THE closure of the UK Film Council is a largely Danny Dyer-based decision, the culture secretary confirmed last night

Jeremy Hunt said the closure will mean the loss of 75 jobs but also guarantees a 92% reduction in poisonously bad Mockney crime capers over the next three years.

The Football Factory ‘actor’ who deliberately misspells his surname, will be slowly wound down over the next 18 months and eventually shoved off the end of Clacton pier.

Mr Hunt said: “It wasn’t just Dyer, of course. Sex Lives Of The Potato Men, St Trinians, St Trinians II, that awful piece of shit about the spaceship on the way to the sun – please stop me when you’ve spotted the new Lawrence of Arabia.”

Director Roy Hobbs has been forced him to postpone his latest film, You Fackin’ Slag, a gritty, uncompromising drama about people who live in a horrible place but retain a wonderful sense of humour and rob a bank.

He added: “This is a disastrous decision that will force the British film industry into making films people actually want to see. Meanwhile I’ve got at least four Winstones sitting around doing nothing on time and a half.”
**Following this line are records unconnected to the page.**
First-principles data

compound	symmetry	system	functional	remark	result
amorphous phase of In-Ga-Zn-O with 5:1:3 cation stoichiometry	-	In atom (with a share of the trapped electrons; neighbours O at 2.10, 2.11, 2.28 and 2.30 Å; nearest metal In at 2.80 Å; 2.7 Å from the defect) at interstitial H (charge -1; as a hydroxyl; nearest metals Ga at 2.4 Å, Ga at 2.6 Å, Zn at 2.6 Å, In at 2.7 Å and In at 2.8 Å)	HSE06 on r2SCAN geometries	such values missed their lab check, which had only other elements; a learned potential made the glass; it may ionize in a larger cell; metals trap two of the electrons, and in HSE06 such forms are almost never as stable as charge +1; includes a lasting rearrangement of the glass	¹¹⁵In quadrupole coupling C_Q (eQV_zz/h) 297 MHz; EFG asymmetry parameter η 0.30
a-Si3N4 surface bearing 4.3 NH2 groups and 4.3 NH groups per nm²	-	reaction N-H* + Mo(NMe2)4 → N-Mo(NMe2)3* + HNMe2 (Mo(NMe2)4 = tetrakis(dimethylamido)molybdenum) at a full inhibitor layer of acetylacetone (enol) (bound by Hacac + NH2* → C5H7O2* + NH3; 3.4 per nm²), less one molecule per cell,, 1.16 nm² of surface per supercell	r2SCAN+rVV10	not checked against measurements; its edge-sharing tetrahedra may be unusually reactive; one patch of a glass that a learned potential made; the slab has a lower form	transition-state energy referenced to the reactants at infinite separation 2.64 eV; ΔE‡ (from the adsorbed state) 3.67 eV; TS energy on the inhibited surface relative to that on the uninhibited surface, each at its best site 2.76 eV; reaction energy including product desorption, relative to the separated reactants 0.99 eV
SiMe2(OMe)2 adsorbed on α-cristobalite SiO2(101) with 4.9 single silanols per nm²	-	coverage 0.61 per nm², intact	r2SCAN+rVV10	this method missed its lab check	E_ads (negative for stable adsorption) -1.06 eV
amorphous InGaZnO4	-	O atom (bonded to 3 In and 1 Ga at 2.11 to 2.25 Å), defect-free, quenched sample 3	LAK on r2SCAN geometries	such values missed their lab check; a learned potential made the glass	oxygen-17 quadrupolar coupling C_Q -2.14 MHz
bridged organosilica glass (SiCOH) with 25% CH2 and 75% O bridges (simulated as Si32C16O48H32)	-	one CO2 molecule, at one cell's bottleneck, in a ring of 8 Si, 2 C and 6 O atoms, centred 2.06 Å from the nearest atom of the undisturbed glass, closest contact C to H 2.25 Å	transition-state theory on r2SCAN+rVV10	not checked against measurements; the glass is a bond-switching model; uncertain by an order of magnitude or more; a real film may be far more permeable	decimal logarithm of the permeability P (mol m⁻¹ s⁻¹ Pa⁻¹) of that simulation cell in the dilute-gas limit at 200 °C -22.0; decimal logarithm of the permeability P (mol m⁻¹ s⁻¹ Pa⁻¹) of that simulation cell in the dilute-gas limit at 400 °C -20.1
Ni adatom on Si-terminated fluorite NiSi2(111)	-	ideal surface with the energetically preferred termination	DFT-r2SCAN	not checked against measurements; which defect holds an off-stoichiometry is unsure; this ideal face wouldn't be stable in equilibrium	E_f^eff at 300 °C (relative to stoichiometric bulk) 1.54 eV
H-terminated Si(001)-(2×1) under −3.0% biaxial strain	-	neutral Sn atom on Si's site, simulation box cross-sectional area: 2.22 nm2	r2SCAN+rVV10	-	Hirshfeld charge of the Sn atom (in the top atomic layer) 0.17 e; Hirshfeld charge of the Sn atom (in the second atomic layer) 0.09 e; Hirshfeld charge of the Sn atom (in the third atomic layer (between the dimer rows)) 0.10 e; Hirshfeld charge of the Sn atom (in the third atomic layer (under a dimer row)) 0.09 e; Hirshfeld charge of the Sn atom (in the fourth atomic layer (between the dimer rows)) 0.09 e; Hirshfeld charge of the Sn atom (in the fourth atomic layer (under a dimer row)) 0.08 e
HCOOH on the bare p(2×2)-reconstructed Si(100) surface with buckled dimers	-	intact molecule, surface coverage 0.85 nm^-2	rev-vdW-DF2//r2SCAN+rVV10	the same calculation in r2SCAN+rVV10 missed its lab check; at best metastable, as a reacted form is lower in r2SCAN+rVV10	E_ads (negative for stable adsorption) -1.41 eV
substitutional W atom in the top layer of Nb(110)	-	-	BEEF-vdW on rescaled rev-vdW-DF2 geometries	the same calculation in rev-vdW-DF2 missed its lab check on pure metals	substitution energy of W for Nb relative to bulk W and bulk Nb 0.44 eV; energy of segregation from the corresponding site 4.6 Å deep to this site (negative if favorable) 0.54 eV
an isolated pair of neutral W and Pb atoms	-	lowest electronic state found, classical scattering by the repulsive part of the potential, Pb striking W at rest, by laboratory energy	scalar-relativistic r2SCAN	not checked against measurements	nuclear stopping cross-section S_n(E) at E = 213 eV 637 eV Å²; nuclear stopping cross-section S_n(E) at E = 638 eV 1250 eV Å²; nuclear stopping cross-section S_n(E) at E = 2127 eV 2440 eV Å²; nuclear stopping cross-section S_n(E) at E = 6381 eV 4260 eV Å²
initially bare Al(110), after adsorbing 4.4 S per nm²	-	reaction 1/2 S2(g) → S(surface), 0.90 nm² cell	r2SCAN+rVV10	this method missed its lab check; a rebuilt layer, which a real surface needn't reach	avg. reaction energy, zero to current coverage -2.69 eV; mean differential reaction energy over the coverage step from 2.2 per nm² to this coverage -2.77 eV
gas-phase ion-pair formation e⁻ + SiF2(OEt) → SiF2⁻ + OEt⁺ (rearranged) + e⁻	-	-	CCSD(T)//ωB97X-D3(BJ)	not checked against measurements	0 K thermochemical threshold energy 8.95 eV
rutile SnO2	P4_2/mnm	Hf_Sn, charge state 0, defect concentration 1×10²⁰ cm⁻³, orientational average	HSE06 (partly with r2SCAN force constants) + T-matrix and Boltzmann transport	the same calculation in r2SCAN missed its lab check	lattice thermal conductivity κ_L at 200 K 60.8 W/(m·K); lattice thermal conductivity κ_L at 400 K 28.9 W/(m·K); lattice thermal conductivity κ_L at 600 K 19.0 W/(m·K)
the gas-phase ion-pair formation e⁻ + AlMe(acac) → Al(acac)⁺ + CH3⁻ + e⁻	-	acac: acetylacetonato	r2SCAN-D4//ωB97X-D3(BJ)	not checked against measurements	0 K thermochemical threshold energy 8.68 eV
gaseous GaH2(NHMe)	-	name: dihydrido(methylamido)gallium	ωB97M-V//ωB97X-D3(BJ)	the ion is at best metastable	Ga 4p contribution to the orbital occupied by the extra electron at the optimized anion geometry 64 %; Ga 4s contribution to the orbital occupied by the extra electron at the optimized anion geometry 12 %; N 2p contribution to the orbital occupied by the extra electron at the optimized anion geometry 10 %; H 1s contribution to the orbital occupied by the extra electron at the optimized anion geometry 7 %; proportion of the added electron's orbital lying outside the occupied shells of the free atoms at the optimized anion geometry 6 %; RMS radius of the excess-electron orbital in the relaxed anion 2.3 Å
oxidative reaction of CH3C(O)OOH with the Si–Si linkage of the silicon model cluster Si(SiH3)2F–SiH3 in aqueous medium	-	stepwise oxidation mechanism, 3 additional explicit waters, etchant concentration 1 mol/L	ωB97M-V/C-PCM//B3LYP-D4	this method missed its lab check; in ωB97M-V/SMD it lies below a neighboring minimum, so is no barrier from that side	Gibbs free energy of the first transition state (Si-O bond formation and 2 H transfers) relative to the separated reactants at 25 °C 58.3 kJ/mol
gaseous PMe2(NCO)	-	name: (isocyanato)dimethylphosphine	ωB97X-D3(BJ)	-	Hirshfeld charge of the phosphorus atom 0.20 e; Hirshfeld fragment charge per coordinated methyl group -0.01 e; Hirshfeld charge on the isocyanato ligand -0.19 e
H2PO4⁻-assisted hydrolysis of the Si–O bond in Si(OSiH3)2F-OSiH3 (SiO2 cluster model) in aqueous solution	-	3 added explicit waters, c(etchant) = 1 mol/L, along the associative path	ωB97M-V/SMD//B3LYP-D4	this method missed its lab check	electronic energy of the adduct (third intermediate) referenced to the infinitely separated reactants -16.7 kJ/mol; relative electronic energy of TS4 (Si–O bond breaking, separated reactants set to zero) -14.1 kJ/mol; electronic energy of the product complex relative to the isolated reactants -32.3 kJ/mol
cubic Y2O3	Ia-3	Ti_i	DD-RSH-CAM	this charge state isn't settled	shortest Ti–O bond length, q = +4 1.79 Å; shortest Ti–O bond length, q = +3 1.98 Å; shortest Ti–O bond length, q = +2 2.18 Å; shortest Ti–O bond length, q = +1 2.26 Å; shortest Ti–O bond length, q = -1 2.21 Å; shortest Ti–O bond length, q = -3 2.18 Å
phosphorus–tellurium neutral-atom pair in isolation	-	lowest state found, referenced to the free atoms	scalar-relativistic Hartree-Fock	not checked against measurements	interaction energy at a separation of 1.2 Å 64.91 eV; interaction energy at a separation of 1.3 Å 44.33 eV; interaction energy at a separation of 1.4 Å 29.57 eV; interaction energy at a separation of 1.5 Å 19.07 eV; interaction energy at a separation of 1.6 Å 11.76 eV; interaction energy at a separation of 1.8 Å 3.544 eV
pristine Cu(111)	-	HfCl4 adsorbed on a full inhibitor layer of pyridine (bound by pyridine → C5H4N* + ½ H2; 4.7 per nm²), less one molecule per cell,, at a gas pressure of 10 Pa, in a 1.48 nm² simulation cell	transition-state theory on optB88-vdW//r2SCAN+rVV10	not checked against measurements; it binds more strongly between the inhibitors; rates may be too high at low temperature; with estimated vibrations	log10 θ_eq of the intact molecule at 250 °C, neglecting reactions -4.9
pristine TiN(100)	-	reaction Mo(NtBu)2(NMe2)2 → Mo(NtBu)2(NMe2)* + NMe2* (Mo(NtBu)2(NMe2)2 = bis(tert-butylimido)bis(dimethylamido)molybdenum) at a full inhibitor layer of aniline (bound by aniline → C6H6N* + ½ H2; 4.5 per nm²), 1.78 nm² of surface per supercell	r2SCAN+rVV10	not checked against measurements; from a constrained structure, not a true saddle	transition-state energy referenced to the reactants at infinite separation 4.81 eV; TS energy on the inhibited surface relative to that on the uninhibited surface, each at its best site 7.83 eV
Si at the coincidence interface of Rh(111) with N-terminated WC-type TaN(0001)	-	one solute atom per 1.00 nm², matched at 16:13 surface cells, rotated by 13.9°, TaN strained by 1.5% and 1.5%	DFT-r2SCAN	this method missed its lab check; an idealized interface, with no sites tried inside the TaN; the host has moments that may be an artifact; the fracture surfaces are metastable	Rice-Wang strengthening energy per solute atom (positive = strengthening, negative = embrittling), solute remaining on the Rh surface -0.32 eV; change in ideal work of separation per area, solute remaining on the Rh surface -0.05 J/m²
NiCuSb2	P-3m1	orientation-averaged, single crystal, diffuse surface scattering (p = 0)	r2SCAN with spin–orbit coupling + a Boltzmann size-effect model	not checked against measurements; its bulk resistivity comes from a calculation that missed its lab check	ρ(295 K) of a square wire, w = h = 5 nm 34.9 μΩ-cm; ρ(295 K) of a square wire, w = h = 10 nm 22.3 μΩ-cm; ρ(295 K) of a square wire, w = h = 20 nm 15.9 μΩ-cm; ρ(295 K) of a square wire, w = h = 50 nm 12.1 μΩ-cm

{"formula": "ScZrRhCu", "sg": "F-43m, no. 216", "xc": "PET-OMAD-S (machine-learned potential)", "remark": "without LO-TO splitting", "top zone-centre optical mode [1/cm]": 232}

* slab model of the tetragonal ZrO2 (001) surface (P42/nmc, free-standing, 2 cation layers), indexed to lattice parameters 3.6, 3.6 and 5.2 Å, clean slab with relaxed in-plane lattice vectors, areas of the bulk-truncated slab: r²SCAN+rVV10 (remark: not checked against measurements; the k-mesh can miss a band edge) electron affinity (from the bulk band edge, mean of both faces) 3.32 eV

Julian Cook, editor of Cinema magazine, said: “Thanks to public subsidy Britain is making some fantastic films such as the The Football Factory, the St Trinian’s series and that wonderful film about the spaceship on the way to the sun.

“Meanwhile the best the Americans can come up with is rubbish like Sideways, Juno, Good Night and Good Luck, No Country for Old Men and The Godfather.

“Just imagine how good The Godfather could have been, if only it had been part-funded by the government.”

Ken Loach, the artistic force behind some of the most wilfully unpopular British films of the last 40 years, insisted he would bring some of his trademark realism to his next project, a chalk and cheese buddy cop movie featuring a talkative pussy.

Loach said: “Admittedly Meow You’re Talkin! is a change of pace for me, but it will be infused with authenticity, if we can just get the cat to improvise.”